Déjà Vu: Oil Spill in New Zealand

Tori Moses

As memories from the BP oil spill in the Gulf last year still resonate in the hearts of Americans, New Zealand faces a similar crisis. On Wednesday, October 5th, the MV Rena, a container ship, struck Astrolabe Reef, about 12 nautical miles off the coast of Tauranga, on the North Island.

Of the 1,700 cubic meters of fuel (about 450,000 gallons) the ship was carrying, a reported 20-30 cubic meters have already leaked into the ocean. No oil has been seen on the beaches nearby yet but it is expected to reach Tauranga’s coastline eventually.

It is still unknown how the ship struck the reef or exactly how much oil could leak. New Zealand’s oil spill response agency, Maritime New Zealand (MNZ), said that a barge, the Awanuia, had pulled up alongside the ship and had begun pumping oil from the Rena. But incoming bad weather forecasts could lead to the break-up of the Rena, as one end is stuck on the reef while the other end floats free, stalling or even completely ending their progress.

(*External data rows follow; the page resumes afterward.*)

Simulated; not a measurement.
{"formula": "CaY2F8", "space_group": "Fmm2", "property": "infrared spectrum", "method": {"name": "r²SCAN, from the harmonic vibrations at Γ and the Born charges", "program": "dft", "known_error": "In our tests of r²SCAN on 200 measured infrared and Raman lines of 41 crystals, half of the frequencies were within 1.6% and nine in ten within 7%, soft ones worst, but no intensity was compared with a measurement."}, "notes": ["By symmetry, the optical modes are 5A2, seen in Raman spectra alone; and 9A1 + 7B1 + 9B2, seen in both Raman and infrared spectra.", "Only a few kinds of bond are examined in naming a mode's motion, so it may also stretch others.", "The lines are at their harmonic, transverse frequencies. Stability away from Γ wasn't calculated. Intensities are areas, averaged over directions and for a mole of the formula as it's written. A relative one has the largest as 100, and is null where symmetry forbids the line. Brackets give the direction of the field that is absorbed. Only the main shares of the kinetic energy are given.", "The remaining notes are on the crystal's structure and ground state.", "The gap of a halide in r²SCAN is typically 25 to 35% too narrow, by our tests."], "caution": "Some of these results are doubtful; see the notes after them.", "values": {"infrared_active_lines": 25, "strongest_line_cm-1": 378, "its_intensity_km_per_mol": 708, "total_intensity_km_per_mol": 3357, "highest_polar_longitudinal_frequency_cm-1": 540, "lines": [{"frequency_cm-1": 48, "symmetry": "B1 (∥ a)", "relative_intensity": 1, "raman_active": true, "kinetic_energy": "F 86%"}, {"frequency_cm-1": 87, "symmetry": "A2", "relative_intensity": null, "raman_active": true, "kinetic_energy": "F 98%"}, {"frequency_cm-1": 122, "symmetry": "B2 (∥ b)", "relative_intensity": 13, "raman_active": true, "kinetic_energy": "F 73%, Ca 22%"}, {"frequency_cm-1": 129, "symmetry": "B1 (∥ a)", "relative_intensity": 4, "raman_active": true, "kinetic_energy": "F 92%"}, {"frequency_cm-1": 139, "symmetry": "B1 (∥ a)", "relative_intensity": 27, "raman_active": true, "kinetic_energy": "F 86%"}, {"frequency_cm-1": 151, "symmetry": "A1 (∥ c)", "relative_intensity": 7, "raman_active": true, "kinetic_energy": "F 88%"}, {"frequency_cm-1": 184, "symmetry": "B2 (∥ b)", "relative_intensity": 17, "raman_active": true, "kinetic_energy": "F 80%, Y 17%"}, {"frequency_cm-1": 192, "symmetry": "A1 (∥ c)", "relative_intensity": 3, "raman_active": true, "kinetic_energy": "Y 52%, Ca 30%, F 19%"}, {"frequency_cm-1": 204, "symmetry": "B1 (∥ a)", "relative_intensity": 3, "raman_active": true, "kinetic_energy": "F 92%"}, {"frequency_cm-1": 211, "symmetry": "A2", "relative_intensity": null, "raman_active": true, "kinetic_energy": "Y 56%, F 44%"}, {"frequency_cm-1": 218, "symmetry": "B2 (∥ b)", "relative_intensity": 3, "raman_active": true, "kinetic_energy": "Y 66%, F 31%"}, {"frequency_cm-1": 236, "symmetry": "A1 (∥ c)", "relative_intensity": 14, "raman_active": true, "kinetic_energy": "Y 74%, F 22%"}, {"frequency_cm-1": 241, "symmetry": "B2 (∥ b)", "relative_intensity": 61, "raman_active": true, "kinetic_energy": "F 61%, Y 39%", "motion": "stretches Y–F"}, {"frequency_cm-1": 244, "symmetry": "B1 (∥ a)", "relative_intensity": 14, "raman_active": true, "kinetic_energy": "F 42%, Y 31%, Ca 27%"}, {"frequency_cm-1": 264, "symmetry": "A2", "relative_intensity": null, "raman_active": true, "kinetic_energy": "F 77%, Y 23%"}, {"frequency_cm-1": 272, "symmetry": "A1 (∥ c)", "relative_intensity": 17, "raman_active": true, "kinetic_energy": "F 72%, Ca 24%"}, {"frequency_cm-1": 279, "symmetry": "B1 (∥ a)", "relative_intensity": 7, "raman_active": true, "kinetic_energy": "F 85%", "motion": "stretches Y–F"}, {"frequency_cm-1": 284, "symmetry": "B2 (∥ b)", "relative_intensity": 7, "raman_active": true, "kinetic_energy": "F 90%", "motion": "stretches Y–F"}, {"frequency_cm-1": 291, "symmetry": "A2", "relative_intensity": null, "raman_active": true, "kinetic_energy": "F 84%, Y 16%", "motion": "stretches Y–F"}, {"frequency_cm-1": 305, "symmetry": "A1 (∥ c)", "relative_intensity": 27, "raman_active": true, "kinetic_energy": "F 82%"}, {"frequency_cm-1": 315, "symmetry": "A1 (∥ c)", "relative_intensity": 0, "raman_active": true, "kinetic_energy": "F 98%", "motion": "stretches Y–F"}, {"frequency_cm-1": 316, "symmetry": "B2 (∥ b)", "relative_intensity": 6, "raman_active": true, "kinetic_energy": "F 53%, Ca 28%, Y 19%", "motion": "stretches Y–F"}, {"frequency_cm-1": 340, "symmetry": "B2 (∥ b)", "relative_intensity": 38, "raman_active": true, "kinetic_energy": "F 84%, Ca 15%", "motion": "stretches Y–F"}, {"frequency_cm-1": 378, "symmetry": "B1 (∥ a)", "relative_intensity": 100, "raman_active": true, "kinetic_energy": "F 76%, Ca 18%", "motion": "stretches Ca–F and Y–F"}, {"frequency_cm-1": 390, "symmetry": "A1 (∥ c)", "relative_intensity": 74, "raman_active": true, "kinetic_energy": "F 92%", "motion": "stretches Y–F"}, {"frequency_cm-1": 397, "symmetry": "B2 (∥ b)", "relative_intensity": 20, "raman_active": true, "kinetic_energy": "F 88%", "motion": "stretches Y–F and Ca–F"}, {"frequency_cm-1": 414, "symmetry": "A2", "relative_intensity": null, "raman_active": true, "kinetic_energy": "F 97%", "motion": "stretches Y–F and Ca–F"}, {"frequency_cm-1": 465, "symmetry": "A1 (∥ c)", "relative_intensity": 10, "raman_active": true, "kinetic_energy": "F 87%", "motion": "stretches Ca–F"}, {"frequency_cm-1": 489, "symmetry": "A1 (∥ c)", "relative_intensity": 0, "raman_active": true, "kinetic_energy": "F 99%", "motion": "stretches Ca–F and Y–F"}, {"frequency_cm-1": 496, "symmetry": "B2 (∥ b)", "relative_intensity": 1, "raman_active": true, "kinetic_energy": "F 99%", "motion": "stretches Y–F"}]}, "structure": {"cell": {"a": 7.135, "b": 10.721, "c": 8.369}, "sites": [["Ca", "4a", 0, 0, 0], ["Y", "8c", 0, 0.1791, 0.4068], ["F", "4a", 0, 0, 0.2593], ["F", "4a", 0, 0, 0.5527], ["F", "8c", 0, 0.2281, 0.1462], ["F", "16e", 0.1922, 0.1404, 0.8957]], "relaxed_in": "r²SCAN", "starting_structure": "a calculated one from the Alexandria database"}, "ground_state": {"method": "r²SCAN", "program": "dft", "energy_above_hull_meV_per_atom": 52, "magnetic_order": "none"}, "notes_on_the_results": {"notes": ["The Born charges, as means over directions and each element's atoms, are 2.37 for Ca, 3.64 for Y and −1.21 for F. A line's dipole needn't follow from the mean Born charges, since their principal values run from −2.11 to −0.65 for F.", "In this method a strain lowers the structure's energy, so it is mechanically unstable, and these values are for it undistorted."]}, "run_times": {"this_property": ["r²SCAN DFPT Γ-point phonons, permittivity and Born charges with their ground state (11 atoms, 75 k-points, further k-points of its own for the field's response): 22 s on 16 vCPUs (AMD EPYC)."]}}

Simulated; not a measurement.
{"formula": "C11H16N2O2S", "space_group": "P-1", "property": "refractive index and optical absorption", "method": {"name": "r²SCAN+rVV10 by independent particles, moved to HSE06's gap, without excitons, local fields, phonons or spin–orbit coupling", "program": "dft", "known_error": "In our tests on three crystals of molecules or rare-gas atoms the refractive index was 6 to 9% too high, partly because their relaxed cells are denser than the measured ones."}, "notes": ["Local fields, which are strong in a molecule or a molecular ion, would lower the index most along its bonds, and can halve the birefringence, though they hardly changed a carbonate's.", "The onsets rest on HSE06's gap, which is too narrow in such crystals, and leave out excitons, which lower a real edge and so take back much of that error, or reverse it. In our two tests, that gap lay 0.3 and 0.4 eV above the measured edge of absorption.", "Coordinates of k are in the reciprocal axes of the conventional cell.", "The remaining notes are on the crystal's structure and ground state.", "In a crystal of molecules, the gap in r²SCAN+rVV10 was typically 35 to 45% narrower than by G₀W₀ in our tests."], "values": {"refractive_index_at_long_wavelengths": 1.72, "electronic_permittivity": 2.97, "refractive_index_at_589_nm": 1.76, "refractive_index_at_589_nm_by_polarisation": {"at 62° from a": 1.62, "at 24° from c": 1.79, "at 33° from a": 1.86}, "birefringence_at_long_wavelengths": 0.211, "birefringence_at_589_nm": 0.242, "abbe_number": 29, "onset_of_direct_absorption_at_1_per_μm_eV": 4.36, "onset_above_band_gap_eV": 0.08, "onset_of_direct_absorption_at_10_per_μm_eV": 4.49, "direct_absorption_at_589_nm_per_μm": 0, "efficiency_of_an_ideal_solar_cell_0.5_μm_thick_by_direct_absorption_percent": 0.0}, "structure": {"cell": {"a": 7.747, "b": 8.722, "c": 9.046, "alpha": 104.7, "beta": 95.45, "gamma": 111.09}, "sites": [["C", "2i", 0.0069, 0.2134, 0.1437], ["C", "2i", 0.0365, 0.9519, 0.6787], ["C", "2i", 0.0536, 0.1003, 0.2062], ["C", "2i", 0.1263, 0.7251, 0.8052], ["C", "2i", 0.1274, 0.4344, 0.7832], ["C", "2i", 0.1686, 0.8902, 0.6248], ["C", "2i", 0.2152, 0.7735, 0.6851], ["C", "2i", 0.2627, 0.4179, 0.6754], ["C", "2i", 0.2702, 0.5184, 0.5598], ["C", "2i", 0.4458, 0.2093, 1.0018], ["C", "2i", 0.4695, 0.8004, 0.5439], ["H", "2i", -0.0172, 0.386, 0.7165], ["H", "2i", 0.0025, 0.0415, 0.63], ["H", "2i", 0.0723, 0.256, 0.0529], ["H", "2i", 0.1245, 0.3588, 0.8627], ["H", "2i", 0.1558, 0.051, 0.1649], ["H", "2i", 0.129, 0.4713, 0.4864], ["H", "2i", 0.2352, 0.9311, 0.5335], ["H", "2i", 0.2136, 0.2812, 0.6084], ["H", "2i", 0.3609, 0.4926, 0.4803], ["H", "2i", 0.3454, 0.1386, 0.8905], ["H", "2i", 0.4043, 0.4556, 0.7429], ["H", "2i", 0.3995, 0.7772, 0.4238], ["H", "2i", 0.4121, 0.3139, 0.0683], ["H", "2i", 0.4139, 0.2413, 0.4624], ["H", "2i", 0.4487, 0.1218, 0.0684], ["H", "2i", 0.4714, 0.0618, 0.3929], ["O", "2i", 0.2938, 0.8428, 0.1366], ["O", "2i", 0.3239, 0.5625, 0.1043], ["N", "2i", 0.1707, 0.6127, 0.8784], ["N", "2i", 0.3455, 0.7074, 0.6312], ["S", "2i", 0.3292, 0.7009, 0.0427]], "relaxed_in": "r²SCAN+rVV10", "starting_structure": "a measured one from the Crystallography Open Database"}, "ground_state": {"method": "r²SCAN+rVV10", "program": "dft", "energy_above_hull_meV_per_atom": 195, "magnetic_order": "none"}, "notes_on_the_results": {"notes": ["Every transition is moved up by 0.89 eV, which makes the least direct gap 4.36 eV, as in HSE06. The band gap in HSE06 is 4.29 eV, and without phonons nothing is absorbed between the two.", "The transition across r²SCAN+rVV10's least direct gap, at the zone-boundary point k = (0, 0.5, 0), is forbidden or nearly so: its Kane energy 2|p|²/m is under 0.01 eV. The first transition at that point whose mean Kane energy is 1 eV or more lies 0.94 eV higher.", "Some polarisation reaches 1 per μm at 4.36 eV, and at 6.15 eV all of them do, a spread of 1.78 eV. The first polarisation lies at 24° from c and the last at 64° from a, 84° apart. In between, the strongest absorption falls back to 0.84 per μm, at 5.37 eV.", "Up to 11 eV, the mean ε₂, smoothed by 0.1 eV, has peaks of 1.9 at 4.8 eV, 1.5 at 5.2 eV, 1.0 at 5.7 eV and 2.8 at 6.2 eV.", "The remaining notes are on the crystal's structure and ground state.", "Its volume ends 5% smaller than in the measured structure from which it began. The calculation leaves out thermal and zero-point expansion."]}, "run_times": {"this_property": ["HSE06 single point with band energies (64 atoms, 12 k-points, bands at 6 k-points): 28 s on 16 vCPUs (Intel Xeon).", "r²SCAN+rVV10 single point with independent-particle optics (64 atoms, 36 k-points, 229 bands, k·p interpolation between the k-points): 36 s on 16 vCPUs (AMD EPYC).", "r²SCAN+rVV10 single point with independent-particle optics (64 atoms, 36 k-points, 1 k-point for the optics, 86 empty bands): 26 s on 16 vCPUs (AMD EPYC).", "Together these used 24 vCPU-minutes."]}}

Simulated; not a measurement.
{"formula": "LaAu2ZnGe", "space_group": "I-4m2", "property": "relaxed structure and formation energy", "method": {"name": "r²SCAN", "program": "our DFT code", "known_error": "On alloys and other crystals with few anions or none in our tests, it missed measured formation enthalpies by 0.05 eV per atom and volumes by 1.5% on average. Its competing phases and elements may have used any of our builds. Put on one zero, their energies agreed within 0.13 meV per atom in nine of ten, but about one magnetic run in fifty ended in another state."}, "notes": ["The values with spin–orbit coupling rest on a further run, with no atom moved. All the others leave it out. In our tests on six compounds, our DFT code and VASP differed by 0.01 eV per atom on average in the coupling's effect on the formation energy.", "The hull is built from a list of measured and predicted phases of these elements, in the same method. Most of those were relaxed by a learned potential and then loosely by DFT, which in a few left the potential's cell as it was.", "In our tests the cohesive energies of 22 transition metals missed by 0.4 eV per atom on average, and a compound carries its elements' errors in proportion.", "The states at the Fermi level are averaged over about 0.1 eV.", "The formation energy is relative to double hcp La, fcc Au, hcp Zn and diamond Ge.", "Our list of phases has no other structure of this formula, so none was compared."], "structure": {"cell": {"a": 4.42, "c": 10.748}, "sites": [["La", "2a", 0, 0, 0], ["Au", "4e", 0, 0, 0.3733], ["Zn", "2c", 0, 0.5, 0.25], ["Ge", "2d", 0, 0.5, 0.75]], "relaxed_in": "r²SCAN", "before_relaxation": {"source": "a calculated one from the Open Quantum Materials Database", "space_group": "I-4m2", "cell": {"a": 4.354, "c": 11.349}, "sites": [["La", "2a", 0, 0, 0], ["Au", "4e", 0, 0, 0.3794], ["Zn", "2c", 0, 0.5, 0.25], ["Ge", "2d", 0, 0.5, 0.75]]}}, "values": {"formation_energy_eV_per_atom": -0.622, "energy_above_hull_meV_per_atom": 57, "cohesive_energy_eV_per_atom": 3.85, "band_gap_eV": 0.0, "states_at_fermi_level_per_eV_per_atom": 0.41, "unenhanced_sommerfeld_coefficient_mJ_per_K2_per_mol_of_atoms": 0.96, "density_g_per_cm3": 10.61, "volume_Å3_per_atom": 21.0, "magnetic_order": "none", "formation_energy_with_spin_orbit_eV_per_atom": -0.647, "band_gap_with_spin_orbit_eV": 0.0, "states_at_fermi_level_with_spin_orbit_per_eV_per_atom": 0.41, "dimensions_of_bonding": 3, "is_polar": false, "nearest_neighbours_Å": {"Au–Ge": 2.58, "Au–Zn": 2.58, "La–Au": 3.41}, "neighbours": {"La": "8 Au at 3.41 Å, 4 Zn at 3.48 Å and 4 Ge at 3.48 Å", "Au": "2 Zn at 2.58 Å, 2 Ge at 2.58 Å, 1 Au at 2.72 Å and 4 La at 3.41 Å", "Zn": "4 Au at 2.58 Å, 4 Ge at 3.13 Å and 4 La at 3.48 Å", "Ge": "4 Au at 2.58 Å, 4 Zn at 3.13 Å and 4 La at 3.48 Å"}, "lowest_mixture_of_other_formulas": [{"formula": "La2Au4ZnGe3", "space_group": "P-4m2", "share_of_atoms": 0.473, "formation_energy_eV_per_atom": -0.672, "structure_is_from": "Alexandria"}, {"formula": "La2Au6Zn3", "space_group": "R-3c", "share_of_atoms": 0.2, "formation_energy_eV_per_atom": -0.661, "structure_is_by_analogy": true}, {"formula": "LaAuGe", "space_group": "P6_3mc", "share_of_atoms": 0.174, "formation_energy_eV_per_atom": -0.977, "structure_is_from": "the Materials Project"}, {"formula": "LaAu4Zn9", "space_group": "I4/mcm", "share_of_atoms": 0.153, "formation_energy_eV_per_atom": -0.386, "structure_is_by_analogy": true}], "energy_above_that_mixture_meV_per_atom": 57}, "notes_on_the_results": {"notes": ["DFT reaches this structure both by itself and after a learned potential has taken the relaxation's first steps. No distortion of lower symmetry was looked for, except any that an order of spins or orbitals brings, so the crystal may be unstable against one.", "No lower state came from starting with parallel or opposed spins."]}, "run_times": {"relaxation_and_ground_state": ["The learned potential PET-MAD, first guess at the structure, which DFT may not use (5 atoms): 14 s on 4 vCPUs (AMD EPYC).", "Our DFT code, r²SCAN single point, 9 runs: from 6 s (5 atoms, 288 k-points, spin-polarised, light settings) to 15 s (10 atoms, 144 k-points, spin-polarised, light settings) on 4 vCPUs (AMD EPYC), summing to 85 s.", "Our DFT code, r²SCAN single point (10 atoms, 144 k-points, spin-polarised, light settings): 6 s on 16 vCPUs (AMD EPYC).", "Our DFT code, r²SCAN relaxation, 2 runs (5 atoms, 5 steps): 7 s (147 k-points) and 10 s (400 k-points) on 4 vCPUs (AMD EPYC).", "Our DFT code, r²SCAN single point with band energies (5 atoms, 512 k-points, bands at 184 k-points): 13 s on 4 vCPUs (AMD EPYC).", "Our DFT code, r²SCAN single point with density of states (5 atoms, 243 k-points, 1,944-point k-mesh for the density of states): 13 s on 4 vCPUs (AMD EPYC).", "Our DFT code, r²SCAN+SOC single point with density of states (5 atoms, 243 k-points, 1,944-point k-mesh for the density of states): 17 s on 16 vCPUs (AMD EPYC).", "Together these used 16 vCPU-minutes."]}}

Not only could this spill greatly affect the human population near by but also the animal. A total of seven birds – five little blue penguins and two shags – have been brought to a wildlife response center in Te Maunga with oil on their feathers. The animal welfare group Forest and Bird said the timing of the accident, in the middle of the breeding season for birds, was “disastrous”. The oil spill could also affect whales and dolphins calving in the area, as well as other species.